Print formatting filter. This will paginate files (or stdout) into sections suitable for hard copy printing or viewing on screen. Various options permit row and column manipulation, joining lines, setting margins, numbering lines, adding page headers, and merging files, among other things. The pr command combines much of the functionality of nl, paste, fold, column, and expand.

pr -o 5 --width=65 fileZZZ | more gives a nice paginated listing to screen of fileZZZ with margins set at 5 and 65.

A particularly useful option is -d, forcing double-spacing (same effect as sed -G).

gettext

A GNU utility for localization and translating the text output of programs into foreign languages. While primarily intended for C programs, gettext also finds use in shell scripts. See the info page.

iconv

A utility for converting file(s) to a different encoding (character set). Its chief use is for localization.

recode

Consider this a fancier version of iconv, above. This very versatile utility for converting a file to a different encoding is not part of the standard Linux installation.

TeX, gs

TeX and Postscript are text markup languages used for preparing copy for printing or formatted video display.

TeX is Donald Knuth's elaborate typsetting system. It is often convenient to write a shell script encapsulating all the options and arguments passed to one of these markup languages.

Ghostscript (gs) is a GPL-ed Postscript interpreter.

groff, tbl, eqn

Yet another text markup and display formatting language is groff. This is the enhanced GNU version of the venerable UNIX roff/troff display and typesetting package. Manpages use groff (see Example A-1).

The tbl table processing utility is considered part of groff, as its function is to convert table markup into groff commands.

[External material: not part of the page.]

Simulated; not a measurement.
{"material": "amorphous Sn₅₁Zn₃₅In₁₄ oxide", "nominal_atomic_percent": {"In": 5.43, "O": 61.24, "Sn": 19.77, "Zn": 13.57}, "how_its_cells_were_made": "The learned potential PET-MAD-S 1.6 cooled 6 melts of about 102 atoms (starting temperature 3300 to 3700 K) at 73 to 82 K/ps, with its pressure corrected to DFT's, to 45% of their starting temperature, and then to 300 K in a few ps. VASP, in r²SCAN+rVV10 without spin, then relaxed each glass's atoms and volume at 0 K. Springs kept the hot anions from pairing. So fast a quench leaves more disorder than a real glass has, and the composition may really crystallise or unmix.", "cell": "Number 6 of 6. One cell's values scatter about the glass's.", "atoms_in_the_cell": {"In": 6, "O": 62, "Sn": 20, "Zn": 13}, "structure": {"method": "A learned potential's quench, last relaxed in r²SCAN+rVV10 by our DFT code.", "cubic_cell_side_angstrom": 10.867, "positions_angstrom": {"In": [[2.69, 6.79, 9.77], [1.88, 1.52, 5.98], [6.13, 1.37, 7.51], [3.6, 4.63, 7.31], [6.81, 8.97, 4.43], [1.44, 9.62, 3.96]], "O": [[4.63, 8.3, 8.94], [6.22, 1.24, 1.72], [7.56, 9.21, 10.62], [8.54, 8.42, 5.45], [9.07, 2.11, 9.15], [0.69, 6.37, 10.25], [9.92, 4.2, 7.72], [7.81, 9.17, 2.62], [7.81, 2.62, 6.67], [7.51, 7.85, 8.29], [0.33, 6.27, 5.32], [2.26, 10.25, 2.05], [6.49, 0.39, 5.56], [3.49, 2.45, 10.55], [10.2, 4.28, 3.86], [9.23, 10.07, 8.49], [4.39, 5.5, 9.2], [2.97, 7.73, 6.5], [5.93, 6.96, 3.98], [7.32, 5.18, 8.27], [7.9, 3.81, 2.64], [8.86, 1.34, 3.36], [9.43, 0.69, 6.05], [5.17, 8.88, 5.77], [0.46, 5.72, 1.99], [0.18, 2.86, 5.67], [5.34, 6.06, 6.74], [1.79, 8.47, 8.56], [9.19, 7.18, 0.28], [5.19, 4.61, 2.38], [1.86, 5.71, 7.9], [8.72, 1.09, 0.61], [3.37, 5.22, 5.1], [0.34, 8.91, 5.74], [5.91, 3.89, 4.73], [1.01, 0.84, 4.12], [3.11, 8.04, 3.63], [5.11, 10.11, 3.39], [2.46, 8.17, 0.57], [8.24, 6.38, 2.55], [10.06, 7.23, 7.89], [6.08, 3.26, 10.72], [6.24, 0.6, 9.45], [10.85, 9.16, 10.75], [2.62, 2.84, 7.51], [9.1, 4.0, 0.18], [5.4, 8.07, 1.2], [0.94, 0.97, 10.73], [8.03, 5.43, 5.47], [0.9, 3.42, 10.06], [6.48, 6.21, 10.75], [2.65, 10.35, 5.69], [10.86, 2.95, 1.8], [2.25, 3.81, 3.03], [3.12, 5.38, 0.57], [3.77, 1.92, 4.79], [0.1, 8.36, 2.84], [0.71, 1.16, 7.83], [2.77, 10.78, 9.2], [4.28, 10.39, 0.4], [5.27, 3.27, 7.43], [4.42, 0.23, 7.22]], "Sn": [[5.97, 6.69, 8.7], [3.37, 9.44, 7.67], [10.26, 2.22, 0.01], [9.9, 2.15, 7.29], [1.83, 10.06, 0.0], [6.69, 4.34, 6.57], [6.87, 5.25, 3.57], [7.4, 7.74, 1.19], [10.59, 2.25, 3.71], [4.98, 4.86, 0.31], [0.34, 7.51, 1.01], [3.95, 9.09, 2.06], [9.23, 8.35, 9.46], [9.55, 4.79, 2.0], [4.04, 3.7, 3.87], [4.55, 0.02, 5.14], [2.08, 1.89, 9.2], [4.26, 7.16, 5.12], [1.02, 7.38, 6.96], [5.09, 1.38, 0.11]], "Zn": [[10.02, 4.75, 5.8], [8.39, 6.98, 6.78], [7.43, 2.68, 1.21], [7.95, 1.41, 4.99], [1.25, 5.26, 3.9], [7.87, 0.12, 2.09], [0.33, 4.99, 8.95], [5.62, 9.38, 10.24], [1.74, 4.13, 1.09], [8.43, 4.08, 9.27], [9.65, 9.78, 6.6], [8.19, 0.26, 9.76], [10.03, 7.77, 4.38]]}}, "density": {"method": "The volume that VASP's r²SCAN+rVV10 gave after the learned potential's quench.", "known_error": "It was 4% from the measured density (root mean square) in 45 oxide glasses and dense films.", "g_per_cm3": 6.35}, "thermal_conductivity": {"method": "Calculated by the harmonic theory of Allen and Feldman, in r²SCAN+rVV10 without spin, by our plane-wave PAW DFT code. That relaxed the cell's atoms again at its volume, to 0.003 eV/Å, and found its force constants by perturbation theory, at 500 eV and Γ. They were interpolated to 4×4×4 wavevectors, with the long-ranged forces of the Born charges. A mode's diffusivity sums its couplings to the others by the heat flux, and we gave that sum's delta function a Gaussian's standard deviation of 1 meV, which is four spacings of the lower half of the modes. The modes have Bose–Einstein statistics, and the structure is frozen at every temperature. Anharmonicity, the long free paths of sound waves, any electrons' heat and a film's interfaces are left out.", "known_error": "It usually reads low, and it failed its check on films. For about 55 bulk oxide glasses at room temperature, it gave a median 0.8 of the measured value, and 0.65 to 1.1 for eight in ten. About a quarter of those were measured as diffusivities, which we multiplied by our own heat capacities. For 19 oxide and nitride films the median was 0.8 too, but that range was 0.5 to 1.6, and it predicted the changes between one laboratory's films no better than assuming none. In–Zn and In–Ga–Zn oxides read 0.45 to 0.75, and no oxide of Hf or Zr could be checked. Other temperatures are nearly unchecked, and the cold values can be much lower still, as Si₃N₄'s was at 100 K.", "at_300_k_w_per_m_k": 0.786, "along_x_y_and_z_at_300_k_w_per_m_k": [0.791, 0.725, 0.842], "by_temperature_w_per_m_k": {"100 K": 0.426, "150 K": 0.568, "200 K": 0.668, "250 K": 0.738, "300 K": 0.786, "400 K": 0.845, "500 K": 0.877, "600 K": 0.896}}, "dielectric_response": {"method": "Perturbation theory in r²SCAN+rVV10 by our DFT code, on a shifted 2×2×2 mesh, with the ions' part from the harmonic modes at Γ. One soft mode can dominate that part in a cell.", "known_error": "These weren't themselves checked against measurements. In 356 oxide cells both constants were a median 2% above those of a method in VASP, whose static constant erred by about 25% against measured oxides. That one was 1.6 to 1.8 times too high for five of nine films with much La or Zr, and only 0.4 to 0.6 of the four highest measured constants, those of Nb₂O₅, SrTa₂O₆, LaLuO₃ and a bismuth borate.", "electronic_dielectric_constant": 4.27, "static_dielectric_constant": 13.1, "mean_born_charges_e": {"In": 3.33, "O": -2.08, "Sn": 4.02, "Zn": 2.2}}, "run_times": ["r²SCAN+rVV10 relaxation, perturbation theory with a field and Allen–Feldman sums in our DFT code (101 atoms): 773 s on 16 vCPUs (AMD EPYC)."]}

The eqn equation processing utility is likewise part of groff, and its function is to convert equation markup into groff commands.

lex, yacc

The lex lexical analyzer produces programs for pattern matching. This has been replaced by the nonproprietary flex on Linux systems.

The yacc utility creates a parser based on a set of specifications. This has been replaced by the nonproprietary bison on Linux systems.

Notes

[1]

This is only true of the GNU version of tr, not the generic version often found on commercial UNIX systems.